YOUR ASSIGNMENT: According to the excerpt below, why do the Qur’an’s statements about earlier scriptures not establish Wood’s reading of “confirmation” as “endorsement of the present text”? Explain in one to three sentences.

EXCERPT:
....

What “confirmation” actually means

Several Qur’anic verses anchor Wood’s argument. Surah al-Māʾidah contains the instruction to the People of the Book to judge by what Allah revealed in the Torah.⁴⁶ Surah Āl ʿImrān describes the Qur’an as confirming what came before it.⁴⁷ Surah Yūnus states that the Qur’an is a confirmation of what was already in the hands of the People of the Book.⁴⁸

Wood reads “confirmation” as “endorsement of the present text.” The Arabic terminology, the classical exegesis, and the internal logic of the Qur’an itself militate against this reading. The Qur’an directs doubters to ask those who recite the Book before them.⁴⁹ It states that Muhammad is found written with them in the Torah and the Gospel.⁵⁰ It instructs the People of the Gospel to judge by what God has revealed therein. Each of these statements requires only that some authentic revelation persists, that some recognition of Muhammad’s prophethood was present in the prior scriptures, and that some segment of what Christians possessed remained faithful to the original revelation given to Jesus. None of them requires a stable, uncorrupted textual canon.

....

DATA PROVIDED:
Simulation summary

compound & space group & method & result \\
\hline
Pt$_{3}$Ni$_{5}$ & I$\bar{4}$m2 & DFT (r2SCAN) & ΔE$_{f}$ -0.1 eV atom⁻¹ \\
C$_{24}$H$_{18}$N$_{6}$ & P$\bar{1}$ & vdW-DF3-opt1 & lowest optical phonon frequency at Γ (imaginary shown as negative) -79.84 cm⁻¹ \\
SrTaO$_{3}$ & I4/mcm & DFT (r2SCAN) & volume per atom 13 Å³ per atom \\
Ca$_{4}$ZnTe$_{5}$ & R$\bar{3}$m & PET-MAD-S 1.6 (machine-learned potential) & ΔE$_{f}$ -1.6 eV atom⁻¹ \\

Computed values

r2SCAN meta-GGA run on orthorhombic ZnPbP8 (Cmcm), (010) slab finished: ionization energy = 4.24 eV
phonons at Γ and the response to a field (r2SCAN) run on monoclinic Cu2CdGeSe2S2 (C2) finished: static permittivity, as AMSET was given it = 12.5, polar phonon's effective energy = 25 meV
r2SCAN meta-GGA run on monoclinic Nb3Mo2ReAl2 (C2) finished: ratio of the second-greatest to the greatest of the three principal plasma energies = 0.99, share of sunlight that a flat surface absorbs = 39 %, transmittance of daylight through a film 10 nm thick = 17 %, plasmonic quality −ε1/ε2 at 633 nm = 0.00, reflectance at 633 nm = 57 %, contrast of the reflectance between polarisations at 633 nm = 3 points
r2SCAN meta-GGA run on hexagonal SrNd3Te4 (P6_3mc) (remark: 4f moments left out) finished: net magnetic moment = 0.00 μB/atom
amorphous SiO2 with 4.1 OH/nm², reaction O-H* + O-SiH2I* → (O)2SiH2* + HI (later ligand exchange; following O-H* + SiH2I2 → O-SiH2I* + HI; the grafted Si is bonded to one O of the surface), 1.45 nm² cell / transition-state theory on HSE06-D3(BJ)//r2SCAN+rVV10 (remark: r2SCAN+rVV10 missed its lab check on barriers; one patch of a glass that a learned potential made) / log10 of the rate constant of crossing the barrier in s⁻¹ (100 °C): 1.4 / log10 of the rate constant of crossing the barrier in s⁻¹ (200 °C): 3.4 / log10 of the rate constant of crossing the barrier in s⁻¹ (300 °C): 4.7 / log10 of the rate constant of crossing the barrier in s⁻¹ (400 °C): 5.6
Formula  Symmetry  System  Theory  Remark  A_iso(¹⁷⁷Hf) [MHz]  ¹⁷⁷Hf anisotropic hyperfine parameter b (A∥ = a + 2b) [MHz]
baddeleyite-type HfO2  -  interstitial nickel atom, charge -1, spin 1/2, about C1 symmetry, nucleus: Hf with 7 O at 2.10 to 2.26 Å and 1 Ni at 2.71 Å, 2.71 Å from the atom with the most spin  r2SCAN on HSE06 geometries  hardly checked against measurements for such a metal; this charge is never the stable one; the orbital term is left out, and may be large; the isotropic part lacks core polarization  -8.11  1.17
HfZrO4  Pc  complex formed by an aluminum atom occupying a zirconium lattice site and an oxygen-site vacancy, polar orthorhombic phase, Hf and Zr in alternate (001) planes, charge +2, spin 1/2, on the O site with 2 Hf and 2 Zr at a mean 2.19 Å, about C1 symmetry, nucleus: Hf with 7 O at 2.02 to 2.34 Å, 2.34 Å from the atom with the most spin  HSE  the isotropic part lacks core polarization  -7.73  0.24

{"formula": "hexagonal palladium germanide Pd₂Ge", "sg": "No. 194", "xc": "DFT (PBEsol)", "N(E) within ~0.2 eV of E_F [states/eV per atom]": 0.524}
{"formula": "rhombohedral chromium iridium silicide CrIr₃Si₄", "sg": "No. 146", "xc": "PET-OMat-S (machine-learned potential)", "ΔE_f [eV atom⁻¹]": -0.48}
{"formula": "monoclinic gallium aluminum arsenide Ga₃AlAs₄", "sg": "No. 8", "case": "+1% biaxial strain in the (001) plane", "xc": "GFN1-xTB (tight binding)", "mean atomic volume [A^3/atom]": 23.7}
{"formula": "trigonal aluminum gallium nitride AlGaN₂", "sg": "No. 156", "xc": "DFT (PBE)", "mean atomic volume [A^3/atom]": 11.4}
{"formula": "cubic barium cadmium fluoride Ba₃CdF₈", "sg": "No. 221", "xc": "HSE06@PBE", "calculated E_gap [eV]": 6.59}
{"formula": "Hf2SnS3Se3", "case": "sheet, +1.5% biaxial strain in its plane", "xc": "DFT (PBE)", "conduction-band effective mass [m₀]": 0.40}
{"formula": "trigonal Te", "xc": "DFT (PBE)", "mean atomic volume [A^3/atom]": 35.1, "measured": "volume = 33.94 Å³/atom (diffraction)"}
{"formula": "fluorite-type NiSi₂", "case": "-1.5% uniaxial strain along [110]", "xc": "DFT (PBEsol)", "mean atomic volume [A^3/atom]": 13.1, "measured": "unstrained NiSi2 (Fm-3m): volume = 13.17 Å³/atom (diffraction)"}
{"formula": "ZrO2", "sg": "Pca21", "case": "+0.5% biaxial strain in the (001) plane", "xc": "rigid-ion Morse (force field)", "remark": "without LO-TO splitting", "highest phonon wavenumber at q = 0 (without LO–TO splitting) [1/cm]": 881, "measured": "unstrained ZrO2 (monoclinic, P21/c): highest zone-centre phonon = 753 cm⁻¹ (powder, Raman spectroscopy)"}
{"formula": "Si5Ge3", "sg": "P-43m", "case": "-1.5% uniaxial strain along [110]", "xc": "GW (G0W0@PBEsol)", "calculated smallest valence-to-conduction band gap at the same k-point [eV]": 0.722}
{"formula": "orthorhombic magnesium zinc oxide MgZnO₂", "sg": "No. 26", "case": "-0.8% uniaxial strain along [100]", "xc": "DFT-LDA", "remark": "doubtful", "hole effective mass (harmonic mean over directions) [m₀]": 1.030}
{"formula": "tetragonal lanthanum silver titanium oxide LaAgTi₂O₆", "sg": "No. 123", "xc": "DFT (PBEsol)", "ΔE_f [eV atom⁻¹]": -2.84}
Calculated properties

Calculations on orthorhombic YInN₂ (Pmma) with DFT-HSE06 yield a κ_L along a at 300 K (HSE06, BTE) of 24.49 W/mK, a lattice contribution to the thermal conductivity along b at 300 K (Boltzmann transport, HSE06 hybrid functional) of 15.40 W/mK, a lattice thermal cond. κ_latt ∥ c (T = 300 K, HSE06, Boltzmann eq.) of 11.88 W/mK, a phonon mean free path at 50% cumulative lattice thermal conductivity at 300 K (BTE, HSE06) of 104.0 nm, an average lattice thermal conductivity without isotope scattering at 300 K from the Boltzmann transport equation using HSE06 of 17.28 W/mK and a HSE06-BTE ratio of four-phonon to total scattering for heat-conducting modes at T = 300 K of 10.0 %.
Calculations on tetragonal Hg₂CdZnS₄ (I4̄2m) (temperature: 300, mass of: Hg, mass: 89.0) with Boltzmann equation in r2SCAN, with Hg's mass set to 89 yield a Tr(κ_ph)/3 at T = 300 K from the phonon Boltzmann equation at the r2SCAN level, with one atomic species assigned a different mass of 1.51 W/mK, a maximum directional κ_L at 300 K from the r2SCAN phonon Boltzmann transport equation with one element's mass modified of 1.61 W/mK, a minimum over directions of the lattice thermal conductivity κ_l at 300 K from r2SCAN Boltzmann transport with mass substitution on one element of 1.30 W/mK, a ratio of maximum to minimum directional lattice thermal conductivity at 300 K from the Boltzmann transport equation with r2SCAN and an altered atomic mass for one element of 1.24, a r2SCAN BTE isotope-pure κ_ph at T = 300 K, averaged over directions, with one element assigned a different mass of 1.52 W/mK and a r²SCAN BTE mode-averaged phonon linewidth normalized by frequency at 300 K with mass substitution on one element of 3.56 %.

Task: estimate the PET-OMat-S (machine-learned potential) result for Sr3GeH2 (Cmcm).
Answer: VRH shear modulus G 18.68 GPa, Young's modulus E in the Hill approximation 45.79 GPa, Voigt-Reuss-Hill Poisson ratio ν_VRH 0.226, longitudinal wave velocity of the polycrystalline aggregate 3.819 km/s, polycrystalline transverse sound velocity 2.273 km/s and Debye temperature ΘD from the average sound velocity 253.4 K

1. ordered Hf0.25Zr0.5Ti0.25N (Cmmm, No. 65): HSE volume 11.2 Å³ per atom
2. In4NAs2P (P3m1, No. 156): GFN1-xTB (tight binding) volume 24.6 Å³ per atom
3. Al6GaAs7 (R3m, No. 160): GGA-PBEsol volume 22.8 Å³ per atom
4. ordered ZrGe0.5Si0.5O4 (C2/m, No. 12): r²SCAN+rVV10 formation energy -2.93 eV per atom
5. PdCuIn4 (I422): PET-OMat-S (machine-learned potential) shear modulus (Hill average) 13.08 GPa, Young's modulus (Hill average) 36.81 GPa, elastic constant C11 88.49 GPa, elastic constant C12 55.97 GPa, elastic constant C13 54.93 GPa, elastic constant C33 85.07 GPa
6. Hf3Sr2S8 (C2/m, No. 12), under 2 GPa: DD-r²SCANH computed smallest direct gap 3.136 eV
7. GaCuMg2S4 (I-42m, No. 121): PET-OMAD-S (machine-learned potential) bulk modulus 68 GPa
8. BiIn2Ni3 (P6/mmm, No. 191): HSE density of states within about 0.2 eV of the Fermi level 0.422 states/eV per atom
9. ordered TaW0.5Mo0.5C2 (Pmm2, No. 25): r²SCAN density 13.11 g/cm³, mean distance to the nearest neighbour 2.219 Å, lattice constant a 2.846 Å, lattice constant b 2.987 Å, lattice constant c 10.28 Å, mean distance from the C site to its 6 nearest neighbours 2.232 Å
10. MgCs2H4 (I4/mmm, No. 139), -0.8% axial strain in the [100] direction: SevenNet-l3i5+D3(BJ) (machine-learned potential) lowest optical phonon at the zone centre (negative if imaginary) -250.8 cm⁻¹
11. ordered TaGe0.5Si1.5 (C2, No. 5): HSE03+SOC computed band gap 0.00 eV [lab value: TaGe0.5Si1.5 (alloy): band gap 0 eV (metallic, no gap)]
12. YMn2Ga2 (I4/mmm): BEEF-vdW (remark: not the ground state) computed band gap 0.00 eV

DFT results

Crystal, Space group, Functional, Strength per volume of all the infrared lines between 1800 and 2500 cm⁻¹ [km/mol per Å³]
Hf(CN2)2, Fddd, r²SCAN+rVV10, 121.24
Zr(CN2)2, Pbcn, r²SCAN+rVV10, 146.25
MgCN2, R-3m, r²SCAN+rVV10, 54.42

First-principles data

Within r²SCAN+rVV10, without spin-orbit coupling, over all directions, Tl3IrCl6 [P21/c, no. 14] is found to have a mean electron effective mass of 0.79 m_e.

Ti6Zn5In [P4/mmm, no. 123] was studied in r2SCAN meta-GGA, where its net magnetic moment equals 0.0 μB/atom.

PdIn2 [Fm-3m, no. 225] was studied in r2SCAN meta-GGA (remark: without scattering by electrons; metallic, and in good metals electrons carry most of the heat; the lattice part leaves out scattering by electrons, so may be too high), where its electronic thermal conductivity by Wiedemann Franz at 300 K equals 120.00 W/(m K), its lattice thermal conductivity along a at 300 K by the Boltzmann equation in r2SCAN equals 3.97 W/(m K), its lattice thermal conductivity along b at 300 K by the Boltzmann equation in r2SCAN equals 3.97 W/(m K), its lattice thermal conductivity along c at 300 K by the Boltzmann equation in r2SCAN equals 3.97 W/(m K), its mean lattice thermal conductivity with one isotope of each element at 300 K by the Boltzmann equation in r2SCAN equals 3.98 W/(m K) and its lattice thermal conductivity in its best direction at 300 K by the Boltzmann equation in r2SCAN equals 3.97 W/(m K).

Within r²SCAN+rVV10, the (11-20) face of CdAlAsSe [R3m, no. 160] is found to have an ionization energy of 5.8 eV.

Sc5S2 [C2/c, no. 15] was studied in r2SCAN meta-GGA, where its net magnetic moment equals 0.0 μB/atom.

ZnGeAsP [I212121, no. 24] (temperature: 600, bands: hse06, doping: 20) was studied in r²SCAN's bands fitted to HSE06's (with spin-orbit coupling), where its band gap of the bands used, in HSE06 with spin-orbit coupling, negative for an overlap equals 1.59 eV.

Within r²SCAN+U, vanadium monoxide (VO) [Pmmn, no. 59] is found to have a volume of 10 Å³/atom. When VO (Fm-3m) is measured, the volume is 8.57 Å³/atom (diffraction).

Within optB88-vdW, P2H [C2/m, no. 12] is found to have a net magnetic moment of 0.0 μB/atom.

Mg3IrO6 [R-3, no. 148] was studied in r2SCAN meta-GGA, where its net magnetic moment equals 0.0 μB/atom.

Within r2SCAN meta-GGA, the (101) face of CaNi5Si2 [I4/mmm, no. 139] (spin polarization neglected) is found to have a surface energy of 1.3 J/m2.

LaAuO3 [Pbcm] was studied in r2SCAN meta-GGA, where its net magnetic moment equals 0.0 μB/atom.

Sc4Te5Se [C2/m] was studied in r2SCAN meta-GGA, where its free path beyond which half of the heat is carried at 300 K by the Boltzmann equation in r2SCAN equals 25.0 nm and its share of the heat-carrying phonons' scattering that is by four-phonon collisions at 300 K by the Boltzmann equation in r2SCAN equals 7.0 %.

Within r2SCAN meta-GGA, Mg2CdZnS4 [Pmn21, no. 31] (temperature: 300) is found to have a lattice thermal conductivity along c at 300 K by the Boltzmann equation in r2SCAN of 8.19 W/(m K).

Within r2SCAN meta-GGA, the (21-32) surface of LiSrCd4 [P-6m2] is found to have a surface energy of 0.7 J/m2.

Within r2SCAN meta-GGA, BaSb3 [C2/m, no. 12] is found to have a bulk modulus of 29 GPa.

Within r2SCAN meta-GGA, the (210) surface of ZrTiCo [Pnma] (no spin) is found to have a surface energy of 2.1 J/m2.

....

ANSWER FOR THIS EXERCISE: The statements, the excerpt argues, require only that some authentic revelation persists, that the prior scriptures held some recognition of Muhammad’s prophethood, and that part of what Christians possessed remained faithful to the original revelation given to Jesus. On this view, none of them requires a stable, uncorrupted textual canon.